The fourth facility, named QC24, will add 32 megawatts (MW) of computing capacity to the 30-acre campus that will total 86 MW with the new investment. The campus will scale up to 925,000 square feet of buildings when complete, according to Vantage’s website.
Operations at QC24 are expected to begin in early 2027, with construction creating up to 400 jobs at its peak and 100 full-time on-site jobs when operational, according to the Denver-based company. Quebec-based firm Pomerleau Inc. has been contracted for construction.
QC24 will be running almost entirely on renewable energy, be designed for water and energy efficiency, and built to LEED Gold standards.
"This project will help drive innovation, meet cloud and AI (artificial intelligence) demand, and create high-quality jobs while supporting a digital future in Quebec,” Maxime Guévin, Vantage’s senior vice-president and general manager of Canada, said in the announcement.
Vantage has four campuses in Canada operating or under development — three in Montreal and the Quebec City campus. When complete, the sites will offer a combined 178 MW of capacity and represent an approximate $2.5-billion investment.
Vantage in Canada
In Montreal, Vantage has three campuses that will total 91 MW of computing power:
- QC1, an 11 MW, 60,000-square-foot facility;
- QC4, a 320,000-square-foot building with a planned 50 MW of capacity; and
- QC6, a 30 MW data centre that does not have a disclosed floor space.
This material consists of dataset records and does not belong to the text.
Relaxed structures: MoReS3Se

In MoReS3Se, every Re atom was replaced by W or Pt. Each began in the structure of MoReS3Se, and the atoms and the lattice relaxed within its symmetry.

MoWS3Se (Pm), relaxed in r2SCAN+D3(BJ):
{"group": "Pm", "cell": {"a": 5.545, "b": 3.202, "c": 6.537, "beta": 106.32}, "sites": [["Mo", "1a", 0.0003, 0, 0.0054], ["S", "1a", 0.5865, 0, 0.7592], ["S", "1a", 0.7487, 0, 0.2524], ["S", "1b", 0.2508, 0.5, 0.2487], ["Se", "1b", 0.0783, 0.5, 0.7332], ["W", "1b", 0.5033, 0.5, 0.0051]]}

MoWS3Se (Pm), relaxed in rVV10:
{"group": "Pm", "cell": {"a": 5.629, "b": 3.251, "c": 6.573, "beta": 106.43}, "sites": [["Mo", "1a", 0.0004, 0, 0.0058], ["S", "1a", 0.5861, 0, 0.757], ["S", "1a", 0.7493, 0, 0.2551], ["S", "1b", 0.2515, 0.5, 0.2511], ["Se", "1b", 0.0772, 0.5, 0.7295], ["W", "1b", 0.5035, 0.5, 0.0054]]}

MoPtS3Se (Pm), unstable to distortion according to a learned potential, relaxed in rVV10:
{"group": "Pm", "cell": {"a": 5.963, "b": 3.36, "c": 6.175, "beta": 104.32}, "sites": [["Mo", "1a", 0.0285, 0, 0.028], ["Pt", "1b", 0.45, 0.5, 0.9721], ["S", "1a", 0.6135, 0, 0.7684], ["S", "1a", 0.7786, 0, 0.2597], ["S", "1b", 0.2569, 0.5, 0.2658], ["Se", "1b", 0.0405, 0.5, 0.71]]}

Relaxed surfaces of Sn (P43212)

Miller indices refer to the conventional cell with roughly a = 6.8 Å, c = 8.1 Å. A slab's termination, or an adsorbate's site, needn't be the most stable one. Unless it was free, the lattice is the bulk crystal's, which may come from another functional.

A (112) slab (Sn48), relaxed in r2SCAN+rVV10 with the first 18 atoms held:
48
Lattice="9.6236 0 0 0 12.4163 0 0 0 26.3078" pbc="T T F"
Sn 5.73 0.544 11.013
Sn 2.614 2.891 11.207
Sn 0 9.211 11.328
Sn 7.01 3.098 11.461
Sn 0.908 4.945 12.274
Sn 3.904 11.154 12.274
Sn 7.01 6.793 13.087
Sn 0 0.68 13.221
Sn 2.614 7 13.341
Sn 5.73 9.347 13.536
Sn 3.893 2.816 13.799
Sn 8.705 3.346 13.79
Sn 0.919 9.231 14.053
Sn 7.426 11.577 14.248
Sn 4.812 5.481 14.368
Sn 2.198 11.785 14.502
Sn 5.72 1.216 15.315
Sn 8.716 7.424 15.315
Sn 3.477 10.305 7.464
Sn 6.309 4.272 7.576
Sn 7.684 12.392 7.605
Sn 3.661 3.037 7.869
Sn 9.139 9.571 7.851
Sn 7.356 7.014 8.051
Sn 4.813 0.379 8.286
Sn 1.098 4.393 8.855
Sn 8.417 2.521 8.961
Sn 1.492 7.429 8.977
Sn 5.494 8.928 9.091
Sn 2.181 10.713 10.018
Sn 4.901 4.561 10.219
Sn 7.436 10.744 10.203
Sn 0.746 0.78 10.454
Sn 8.585 6.51 10.675
Sn 3.854 7.206 10.697
Sn 1.497 5.907 15.97
Sn 2.083 3.01 16.111
Sn 4.96 9.054 16.307
Sn 7.399 3.436 16.432
Sn 8.561 11.771 16.928
Sn 1.41 10.251 17.054
Sn 3.971 11.884 17.144
Sn 5.381 5.533 17.201
Sn 9.527 1.977 17.834
Sn 4.47 2.526 17.848
Sn 2.822 7.775 17.831
Sn 7.283 7.775 17.789
Sn 6.469 10.505 18.549

A (112) slab (Sn48), relaxed in r2SCAN+rVV10 with the first 18 atoms held:
48
Lattice="9.6236 0 0 0 12.4163 0 0 0 26.3078" pbc="T T F"
Sn 5.73 0.544 11.013
Sn 2.614 2.891 11.207
Sn 0 9.211 11.328
Sn 7.01 3.098 11.461
Sn 0.908 4.945 12.274
Sn 3.904 11.154 12.274
Sn 7.01 6.793 13.087
Sn 0 0.68 13.221
Sn 2.614 7 13.341
Sn 5.73 9.347 13.536
Sn 3.893 2.816 13.799
Sn 8.705 3.346 13.79
Sn 0.919 9.231 14.053
Sn 7.426 11.577 14.248
Sn 4.812 5.481 14.368
Sn 2.198 11.785 14.502
Sn 5.72 1.216 15.315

Vantage has invested heavily in Canada, an example being the $900 million it poured into its Quebec campuses in 2022. Pension fund Caisse de dépôt et placement du Québec also supported the company in 2024 with $103 million invested into its Quebec City campus as part of a $179-million credit facility.
Outside of Canada, Vantage has 31 data centres across the U.S., Europe, Africa, Asia and Australia.
Quebec’s data centre market
Quebec is the second-largest market for data centres in Canada according to Data Center Map, hosting 54 in Montreal and eight in Quebec City. Data centre companies operating in Quebec include Cologix, Compass, eStruxture, Enovum, Oricom and QScale.
Rising need for data storage, cloud computing and AI-powered services are driving demand for data centres in Quebec and across the country.
Microsoft is a major technology company that took an interest in Quebec, announcing plans to invest US$500 million into Quebec’s digital infrastructure in 2023. L’Ancienne-Lorette, Donnacona, Saint-Augustin-de-Desmaures, and Lévis were listed as cities planned to host projects - and construction has begun at several of the sites.
The province has advantages such as affordable clean electricity, tax benefits, infrastructure that accommodates the industry and being located near the U.S.
“That data will be pushed closer to the edge and live within a Toronto, Montreal or Vancouver data centre where the folks are (who) need to consume that information,” Sean Maskell, president and general manager of Cologix Canada, told RENX in 2024.
“The Quebec province is an ideal location for data centres due to our green and affordable power options, rich connectivity, cool climate and business-friendly culture,” Guevin said in 2022.
For a company like Vantage which has pledged to reach net-zero across its operational greenhouse gas emissions by 2030, Quebec’s grid that is nearly 100 per cent powered by renewable sources such as hydroelectricity is a major advantage.
But the energy abundance that drew so many data centre players into Quebec may be coming to an end because of the impact of climate change and competing demand for electricity from sources such as electric vehicles affecting the local sector.
In its H2 2024 market analysis of the Montreal market, CBRE said there was no new data centre development started in Quebec that year because of government restrictions on new power procurement.
Toronto-based commercial real estate firm ENCOR Advisors said power constraints, long timelines for power delivery and rising land prices in Montreal could push more data centre operators to consider Quebec City.